**WHAT TO WORK ON:**
Go through the following data and transcribe exactly the stretch of lines from the one holding "At the DFT (r2SCAN) level, UOsPN" to the one holding "Task: estimate the r²SCAN", both included.

[Items from a dataset]

Calculated properties

Experimentally, Ti2Ga (P63/mmc) has a volume of 16.15 Å³/atom (diffraction). According to DFT (r2SCAN), Ti2Ga (space group P6_3/mmc, no. 194) has an average volume per atom of 16.1 A^3/atom.
At the DFT (r2SCAN) level, MgPb5 (space group P4/mmm) (no spin) shows an average volume per atom of 29.4 A^3/atom.
According to vdW-DF3-opt2, KBaSb (space group P6_3/mmc, no. 194) has an average volume per atom of 37.7 A^3/atom.
According to DFT (r2SCAN), NbIrAl (space group P-62c, no. 190) has an average volume per atom of 16.0 A^3/atom.
At the r2SCAN+rVV10 level, VMoS4 (space group P-6m2) shows an average volume per atom of 17.9 A^3/atom.
At the DFT (r2SCAN) level, RbZnScF6 (space group P4_2/mmc, no. 131) (non-spin-polarized) shows an average volume per atom of 15.1 A^3/atom.
At the r2SCAN+U level, Be3Fe2Zr3O12 (space group Ia-3d, no. 230) shows an average volume per atom of 9.6 A^3/atom.
According to DFT (r2SCAN), Li2PtIrTe4 (space group P-3m1, no. 164) has an average volume per atom of 22.7 A^3/atom.
At the DFT (r2SCAN) level, VCoAs (space group F-43m) shows an average volume per atom of 13.9 A^3/atom.
According to DFT (r2SCAN), HgZnTe2 (space group P-4m2) has an average volume per atom of 31.8 A^3/atom.
Measurements on HfSi (Pnma) find a volume of 16.97 Å³/atom (diffraction). According to DFT-PBE, FeB-type HfSi (space group Pnma) has an average volume per atom of 17.2 A^3/atom.
According to r2SCAN+rVV10, NaNiHF2 (space group P4/mmm, no. 123) has an average volume per atom of 10.5 A^3/atom.
According to DFT (r2SCAN), RaPbBr4 (space group R-3m, no. 166) has an average volume per atom of 37.1 A^3/atom.
Experiment gives ThMoB4 (Cmmm) a volume of 11.35 Å³/atom (diffraction). According to DFT (r2SCAN), ThMoB4 (space group Cmmm, no. 65) has an average volume per atom of 11.4 A^3/atom.
At the DFT (r2SCAN) level, K2Tl4(CO3)3 (space group Cm) shows an average volume per atom of 18.8 A^3/atom.
At the DFT (r2SCAN) level, UOsPN (space group P4/nmm, no. 129) shows an average volume per atom of 15.5 A^3/atom.
At the DFT-PBE level, Zr2Ir2Pt4B (space group I4/mmm) shows an average volume per atom of 15.5 A^3/atom.
According to LAK, BaCaZnP2 (space group Cmc2_1, no. 36) has an average volume per atom of 25.5 A^3/atom.
According to r2SCAN+rVV10, Zr2Cr3Ni (space group Cmcm, no. 63) has an average volume per atom of 15.7 A^3/atom.
According to DFT (r2SCAN), Mg2Zr7Pt (space group P4mm, no. 99) has an average volume per atom of 21.9 A^3/atom.
According to DFT (r2SCAN), CsYMgCl6 (space group P312) has an average volume per atom of 34.0 A^3/atom.
According to DFT (r2SCAN), LuHfHO3 (space group P-1, no. 2) has an average volume per atom of 12.1 A^3/atom.
According to DFT (r2SCAN), YScMgCd (space group F-43m, no. 216) has an average volume per atom of 24.5 A^3/atom.
According to DFT (r2SCAN), NaMn2AsO (space group P4mm, no. 99) has an average volume per atom of 18.0 A^3/atom.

Task: estimate the r²SCAN result for Zr2FeRh (P4/mmm, tetragonal).
Answer: free-carrier plasma energy without interband screening 4.49 eV, lowest principal unscreened plasma frequency 4.20 eV, position of the lowest plasmon resonance 12.29 eV, plasmonic FOM (−Re ε/Im ε) at 633 nm 0.23, absorptance averaged over the solar spectrum in the opaque limit 40 % and daylight transmission at 10 nm thickness 23 %

Task: estimate the r2SCAN+rVV10 shifted to the HSE06 gap result for SnCl4·5H2O (C2/c, monoclinic).
Answer: direct-transition absorption onset at α = 1 × 10⁴ cm⁻¹ 5.01 eV, calculated onset–gap separation (E_onset − E_gap) 0.10 eV, direct-transition absorption onset at α = 10 × 10⁴ cm⁻¹ 5.58 eV, direct absorption coefficient at 589 nm 0.00 per μm and ideal solar cell efficiency η (thickness L = 0.5 μm, direct absorption) 0.0 %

First-principles data

formula & space group & system & method & remark & result \\
\hline
Ga1 In1 O4 Zn1 & P2/m & point defect V_{Ga}, ordered cation arrangement, most stable geometry at each charge q & HSE06 & not checked against measurements & lowest principal value of the elastic dipole (positive if it expands the crystal) (charge -3, Fermi level at the valence band top) -0.5 eV; middle principal value of the elastic dipole (positive if it expands the crystal) (charge -3, Fermi level at the valence band top) 9.9 eV; highest principal value of the elastic dipole (positive if it expands the crystal) (charge -3, Fermi level at the valence band top) 16.4 eV \\
alpha-quartz GeO2 & - & V_{O}–H_{i} complex, energetically preferred configuration in each charge state & DD-r2SCAN & not checked against measurements & lowest principal value of the elastic dipole (positive if it expands the crystal) (charge -1, Fermi level at the valence band top) -8.6 eV; middle principal value of the elastic dipole (positive if it expands the crystal) (charge -1, Fermi level at the valence band top) -1.3 eV; highest principal value of the elastic dipole (positive if it expands the crystal) (charge -1, Fermi level at the valence band top) -0.3 eV \\
beta-Si3N4 & - & point defect H_{i}, minimum-energy geometry along the jump path & r2SCAN & not checked against measurements & lowest principal value of the elastic dipole (positive if it expands the crystal) (charge +1, Fermi level at the valence band top) 1.5 eV; middle principal value of the elastic dipole (positive if it expands the crystal) (charge +1, Fermi level at the valence band top) 4.0 eV; highest principal value of the elastic dipole (positive if it expands the crystal) (charge +1, Fermi level at the valence band top) 4.0 eV \\
monoclinic ZrO2 & P21/c & Ge_{Zr}–V_{O} complex, energetically preferred configuration in each charge state & HSE06 & the supercell may bias an open shell's anisotropy; not checked against measurements & lowest principal value of the elastic dipole (positive if it expands the crystal) (charge -1, Fermi level at the valence band top) 1.2 eV; middle principal value of the elastic dipole (positive if it expands the crystal) (charge -1, Fermi level at the valence band top) 2.3 eV; highest principal value of the elastic dipole (positive if it expands the crystal) (charge -1, Fermi level at the valence band top) 7.9 eV \\
zinc-blende InP & F-43m & interstitial O, in its lowest form at each charge & DD-r2SCAN & - & lowest principal value of the elastic dipole (positive if it expands the crystal) (charge 0) 3.0 eV; middle principal value of the elastic dipole (positive if it expands the crystal) (charge 0) 3.2 eV; highest principal value of the elastic dipole (positive if it expands the crystal) (charge 0) 12.1 eV \\
4H-SiC & - & point defect C_{i}, energetically preferred configuration in each charge state & r2SCAN & not checked against measurements & lowest principal value of the elastic dipole (positive if it expands the crystal) (charge +1, Fermi level at the valence band top) 7.6 eV; middle principal value of the elastic dipole (positive if it expands the crystal) (charge +1, Fermi level at the valence band top) 16.8 eV; highest principal value of the elastic dipole (positive if it expands the crystal) (charge +1, Fermi level at the valence band top) 26.8 eV \\
bcc Mo & - & Pt_{Mo}–V_{Mo} complex, minimum-energy geometry along the jump path & PBEsol & a rival form or path lies close; this method missed its lab check & lowest principal value of the elastic dipole (positive if it expands the crystal) -14.3 eV; middle principal value of the elastic dipole (positive if it expands the crystal) -11.0 eV; highest principal value of the elastic dipole (positive if it expands the crystal) -11.0 eV \\
monoclinic HfO2 & - & vanadium on the Hf site, energetically preferred configuration in each charge state & DD-r2SCAN & the supercell may bias an open shell's anisotropy; not checked against measurements & lowest principal value of the elastic dipole (positive if it expands the crystal) (charge -1, Fermi level at the valence band top) -7.2 eV; middle principal value of the elastic dipole (positive if it expands the crystal) (charge -1, Fermi level at the valence band top) -4.5 eV; highest principal value of the elastic dipole (positive if it expands the crystal) (charge -1, Fermi level at the valence band top) 0.0 eV \\
alpha-Ge & - & point defect Ru_{Ge}, energetically preferred configuration in each charge state & r2SCAN & - & lowest principal value of the elastic dipole (positive if it expands the crystal) (charge -1, Fermi level at the valence band top) -1.7 eV; middle principal value of the elastic dipole (positive if it expands the crystal) (charge -1, Fermi level at the valence band top) -1.0 eV; highest principal value of the elastic dipole (positive if it expands the crystal) (charge -1, Fermi level at the valence band top) 1.6 eV \\
w-AlN & - & point defect Si_{i}, minimum-energy geometry along the jump path & PBEsol & depends on the cell's size; a rival form or path lies close; not checked against measurements & lowest principal value of the elastic dipole (positive if it expands the crystal) (charge +4, Fermi level at the valence band top) -2.7 eV; middle principal value of the elastic dipole (positive if it expands the crystal) (charge +4, Fermi level at the valence band top) -0.5 eV; highest principal value of the elastic dipole (positive if it expands the crystal) (charge +4, Fermi level at the valence band top) 29.8 eV \\
diamond cubic Si & Fd-3m & point defect Cu_{Si}, energetically preferred configuration in each charge state & r2SCAN & - & lowest principal value of the elastic dipole (positive if it expands the crystal) (charge -2, Fermi level at the valence band top) -6.7 eV; middle principal value of the elastic dipole (positive if it expands the crystal) (charge -2, Fermi level at the valence band top) -0.3 eV; highest principal value of the elastic dipole (positive if it expands the crystal) (charge -2, Fermi level at the valence band top) -0.3 eV \\
theta-Al2O3 & C2/m & Mg_{Al}–H_{i} complex, energetically preferred configuration in each charge state & DD-r2SCAN & the supercell may bias an open shell's anisotropy; not checked against measurements & lowest principal value of the elastic dipole (positive if it expands the crystal) (charge +1, Fermi level at the valence band top) 3.7 eV; middle principal value of the elastic dipole (positive if it expands the crystal) (charge +1, Fermi level at the valence band top) 12.3 eV; highest principal value of the elastic dipole (positive if it expands the crystal) (charge +1, Fermi level at the valence band top) 16.1 eV \\
wurtzite GaN & - & As_{N}–V_{N} complex, energetically preferred configuration in each charge state & HSE06 & not checked against measurements & lowest principal value of the elastic dipole (positive if it expands the crystal) (charge +1, Fermi level at the valence band top) 15.8 eV; middle principal value of the elastic dipole (positive if it expands the crystal) (charge +1, Fermi level at the valence band top) 22.1 eV; highest principal value of the elastic dipole (positive if it expands the crystal) (charge +1, Fermi level at the valence band top) 23.0 eV \\
c-In2O3 & - & point defect Sn_{In}, energetically preferred configuration in each charge state & HSE06 & not checked against measurements & lowest principal value of the elastic dipole (positive if it expands the crystal) (charge +1, Fermi level at the valence band top) -2.8 eV; middle principal value of the elastic dipole (positive if it expands the crystal) (charge +1, Fermi level at the valence band top) -2.8 eV; highest principal value of the elastic dipole (positive if it expands the crystal) (charge +1, Fermi level at the valence band top) -0.7 eV \\
zinc-blende Si0.5Ge0.5 & - & point defect Rh_{Si}, atomically ordered alloy, global-minimum geometry for each charge state q & DD-r2SCAN & the same atoms are lower as another defect; not checked against measurements & lowest principal value of the elastic dipole (positive if it expands the crystal) (charge 0) -3.8 eV; middle principal value of the elastic dipole (positive if it expands the crystal) (charge 0) -2.9 eV; highest principal value of the elastic dipole (positive if it expands the crystal) (charge 0) 5.0 eV \\
β-Ga2O3 & - & Li_{Ga}–Li_{Ga} complex, energetically preferred configuration in each charge state & r2SCAN & the supercell may bias an open shell's anisotropy; not checked against measurements & lowest principal value of the elastic dipole (positive if it expands the crystal) (charge -1, Fermi level at the valence band top) -3.1 eV; middle principal value of the elastic dipole (positive if it expands the crystal) (charge -1, Fermi level at the valence band top) 4.5 eV; highest principal value of the elastic dipole (positive if it expands the crystal) (charge -1, Fermi level at the valence band top) 15.1 eV \\
ordered Hf0.5Zr0.5O2 & Pc & N_{O}–Si_{Hf} complex, atomically ordered alloy, global-minimum geometry for each charge state q & r2SCAN & the supercell may bias an open shell's anisotropy; not checked against measurements & lowest principal value of the elastic dipole (positive if it expands the crystal) (charge +2, Fermi level at the valence band top) -5.7 eV; middle principal value of the elastic dipole (positive if it expands the crystal) (charge +2, Fermi level at the valence band top) 2.3 eV; highest principal value of the elastic dipole (positive if it expands the crystal) (charge +2, Fermi level at the valence band top) 12.3 eV \\
cubic BAs & F-43m & interstitial H next to interstitial H, in its lowest form at each charge & HSE06 & not checked against measurements & lowest principal value of the elastic dipole (positive if it expands the crystal) (charge 0) 6.9 eV; middle principal value of the elastic dipole (positive if it expands the crystal) (charge 0) 6.9 eV; highest principal value of the elastic dipole (positive if it expands the crystal) (charge 0) 17.4 eV \\
cubic AlAs & - & point defect O_{i}, minimum-energy geometry along the jump path & HSE06 & a rival form or path lies close; not checked against measurements & lowest principal value of the elastic dipole (positive if it expands the crystal) (charge 0) 2.5 eV; middle principal value of the elastic dipole (positive if it expands the crystal) (charge 0) 2.9 eV; highest principal value of the elastic dipole (positive if it expands the crystal) (charge 0) 13.3 eV \\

**REPLY:**
At the DFT (r2SCAN) level, UOsPN (space group P4/nmm, no. 129) shows an average volume per atom of 15.5 A^3/atom.
At the DFT-PBE level, Zr2Ir2Pt4B (space group I4/mmm) shows an average volume per atom of 15.5 A^3/atom.
According to LAK, BaCaZnP2 (space group Cmc2_1, no. 36) has an average volume per atom of 25.5 A^3/atom.
According to r2SCAN+rVV10, Zr2Cr3Ni (space group Cmcm, no. 63) has an average volume per atom of 15.7 A^3/atom.
According to DFT (r2SCAN), Mg2Zr7Pt (space group P4mm, no. 99) has an average volume per atom of 21.9 A^3/atom.
According to DFT (r2SCAN), CsYMgCl6 (space group P312) has an average volume per atom of 34.0 A^3/atom.
According to DFT (r2SCAN), LuHfHO3 (space group P-1, no. 2) has an average volume per atom of 12.1 A^3/atom.
According to DFT (r2SCAN), YScMgCd (space group F-43m, no. 216) has an average volume per atom of 24.5 A^3/atom.
According to DFT (r2SCAN), NaMn2AsO (space group P4mm, no. 99) has an average volume per atom of 18.0 A^3/atom.

Task: estimate the r²SCAN result for Zr2FeRh (P4/mmm, tetragonal).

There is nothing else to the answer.